Quote: And if they are still in love then how come he hasn’t left his wife for her?
Ever seen someone cry so hard they have cry snot coming out of their nose? Basically, that's why.
It doesn't have to be a choice. Loving one person (or whatever comes close to affection at least) does NOT mean you have to ditch who you're already with. Are you implying he "should" leave her? That you believe it would magically make things "easier"? or "less painful"?
To leave one person or the other would be to put one as "superior" and the other "inferior". Even if you're all pushing each other away you still know each other. Why you're hurting each other. Why you're distant. Why you suffer. Or heal. "Not being around" is often "Not wanting to see the pain". Not having the balls to face it to be frank. Think about it. Only when people SEE the harm they caused do they often tend to work things out properly.
People get confused and think "cuckholding" has to be the answer. Behind backs. This is secrets, deception. Which risks leading to lies. But if it's not "that person" it's probably going to be something else where something is "temporally taking your partners attention from you". There is an "attraction" but people lose sight of the whole "But it's behind backs" part. Is it really "behind backs" that's the kink, or is it knowing you can be with someone else as well while still being loyal to who you're already with? I seriously don't think people doing the whole cuckholding thing give that enough thought. Dunno if cuckholding specifically factors in here, but I do wonder about it in general. There are times people aren't getting attention/intimacy from their current partner and so seek it out in others. That is a factor of course. But by no means the only situation where others are sought out. Or perhaps not even sought out at all and simply "happened to get closer" through interactions. One is more healthy then the other.
Simply let your partner know if you're attracted to someone else. Or are you afraid they'll turn their back on you and ditch you if you're honest with them? But if that happens they're not there through hard times anyway. Be honest right away and you can figure out how to work them in WITH you from the START. Otherwise it causes complications down the line. As proven in this thread. There's still the whole "time/effort" thing to balance out, but when it's "blind" it's like a bull stumbling into a china shop. If one/both of you don't know then you risk stretching yourselves too thin. Not knowing how to manage the "where and when". The "time". You can still be in a "none relationship" and have to worry about that. But eh, safe labels. Boil it down to what it really is. Caring about two people for whatever reason and figuring out how to keep everyone involved happy. Which only honesty is going to establish. A situation has to at least be "known enough". Which it is here at this point. I just wonder if it's DISCUSSED enough. Communication.

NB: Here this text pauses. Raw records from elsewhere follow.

compound	symmetry	method	remark	result
LaPtGaSi	Cmcm, No. 63	DFT-r2SCAN	-	D_calc 8.720 g/cc; mean nearest-neighbour distance 2.666 Å; a-axis length 4.375 Å; b-axis lattice constant 17.34 Å; c lattice constant 4.336 Å; average nearest-neighbor distance at the 3-coordinate Ga site 2.541 Å
Pt2AuAl	P4/mmm	DFT-r2SCAN	without LO-TO splitting	highest phonon wavenumber at q = 0 (without LO–TO splitting) 353 cm^-1
Sc5Co4In	P4/mmm	DFT (LDA)	-	magnetic moment 0.0 μB per atom
Fe2CoPt8	C2/m	DFT-r2SCAN	-	magnetic moment 1.0 μB per atom
CuNbSe3	C2/m, No. 12	DFT-r2SCAN	-	average volume per atom 23 Å3/atom
Pt3Cu2Al	Cmmm, No. 65	DFT-r2SCAN	-	average volume per atom 14 Å3/atom
Nb3BC3	Imm2	BEEF-vdW	-	density of electronic states g(E) within roughly 0.2 eV on either side of the Fermi level 0.364 states/eV per atom
FePtPdCu	I-4m2, No. 119	vdW-DF2	-	magnetic moment 0.9 μB per atom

Calculated properties

NiAs-type MgTe [P63/mmc] by r2SCAN+SOC → calculated band gap 1.16 eV; vs experiment: MgTe (F-43m): band gap = 3.67 eV (2 K)
HfGaSi [Imma] by HISS → calculated band gap 0.00 eV
HfCu2BaS4 [I222, orthorhombic], -1.2% [100] uniaxial strain by DD-RSH-CAM → calculated band gap 3.07 eV
NiPtCo4 [P6/mmm, hexagonal], at a pressure of 12 GPa by HSE06 → calculated band gap 0.00 eV
BiAuCa2 [Immm, orthorhombic] by HSE06 (remark: doubtful: the k-points may have missed a band edge, or a crossing of bands) → calculated band gap 0.00 eV
NiIr5 [P4/mmm, tetragonal] by vdW-DF → calculated band gap 0.00 eV
MgScGaO4 [Imma] by HSE06 → calculated band gap 4.78 eV
HgZn2Te3 [C2] by HSE06 → calculated band gap 1.17 eV
In3AuTa4 [P4/mmm, tetragonal] by r²SCAN → calculated band gap 0.00 eV
Bi4SeTe5 [R-3m, rhombohedral], uniaxial ε_[1-100] = +1.6%, ε⊥ = 0 by rVV10 (remark: doubtful: the gap is so narrow that the bands may be crossed or inverted) → calculated band gap 0.13 eV
AlGa3As2Sb2 [Pmm2, orthorhombic], +1.6% biaxial strain parallel to (100), zero out-of-plane strain by HSE06 → calculated band gap 0.58 eV
In3GaSe2S2 [R3m], +1.5% uniaxial strain along [11-20] by DD-RSH-CAM+SOC → calculated band gap 1.64 eV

DFT results

crystal & space group & system & theory & remark & result \\
\hline
LiC2O2 & #12 & phosphorus on the carbon site (site 2 of 2), substituted fraction x = 1/20 & DFT (LDA) & doubtful: it includes the strain energy of another functional's geometry & energy of substitution 0.83 eV \\
LaCuO3 & #167 & arsenic on the copper site, with 25% arsenic & DFT-r2SCAN & - & unit cell dimension a 5.533 angstrom; cell length c 13.27 angstrom; average nearest-neighbor distance at the 6-coordinate dopant site 1.843 angstrom; relative change in volume per atom 2.468 % \\
Hf2N2Se(11-20) slab & #194 & film 7.2 angstroms in thickness & PET-OMat-S (machine-learned potential) & - & surface energy σ 1.24 J/m2 \\
HgMg3Te4 & #25 & - & PET-OMat-S (machine-learned potential) & - & average volume per atom 35.1 A^3/atom \\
Formula  Symmetry  Case  Method  Surface energy σ [J/m²]
PtPd3P  C2/m  (100) surface, 10.9 Å film  GGA-PBEsol  1.62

The reason people don't be honest about that kind of thing with their partner, whom they claim to love, is fear. A fear of being "left" or that their partner might feel "replaced" (mistrust/irrational fear. etc). Which are topics I get into ASAP right away regardless of current relationship/none relationship stance. Most people simply have that fear consume them and fall into silence. SUFFER in silence. Or otherwise make assumptions about how things can't work out but then have to say otherwise after being challenged/asked enough. It's so EXPECTED to just be with one person. But rarely is it STATED. So even though the situation might be a bit of a mess I strongly suspect it was never "disallowed". Even if it was people can discover "new feelings" thinking they knew better beforehand when they really didn't. But that doesn't mean you're being "replaced". Why should that person leave who they're already with just because they care about someone else too? To "replace" them? Because it's assumed "the other person matters more" when that is likely not the case?
I don't want to say "poly" because that's a misnomer. It's more like Batman saving both Robin and the girl when joker sends them both falling to their doom. eg: He cares for BOTH of them on the same "max level". Same concept likely applies here. I've pulled a Batman at times too. Others have as well. May as well imply we should just leave too. Fuck no. No one gets ditched or replaced. Everyone gets the attention and affection. The complication of course is that there can be times people have concerns and don't LET you do that. eg: They're being negative even when you try to focus on having a good time. Which is getting rather into it. But long story short, "Worry less, enjoy the time you spend together more." I mean if it's not "other person" then it's going to be "X flaw here". Or some other concern. But in the end you either wallow in despair or you choose to have a good time together. Which fits a variety of situations. For context I was in a situation where I was talking to someone myself. Lot of past pain and such. Things will have to be discussed at some point. But in that moment I CHOSE to be more playful and flirty. And they did too. Despite my current feelings at the time causing me to think of the negatives. Because I chose to pursue having a good time they rolled with it. We enjoyed ourselves. And things are working out. The past pain involves them having been "closed" previously. Which made it impossible for us to enjoy doing things together (seriously, why should OUR interactions of which affects happiness be decided by OTHERS? And without my input at that). We became distant for a while. But now it's like "Let's focus on the good times". This is of course with their partner knowing they're open now.
Consider how "limiting interactions with others" decides FOR them. Very often without even having discussed anything with those people (because chances are you was assuming things would "just be fine"). I think that bothers me the most. This is what lack of communication does.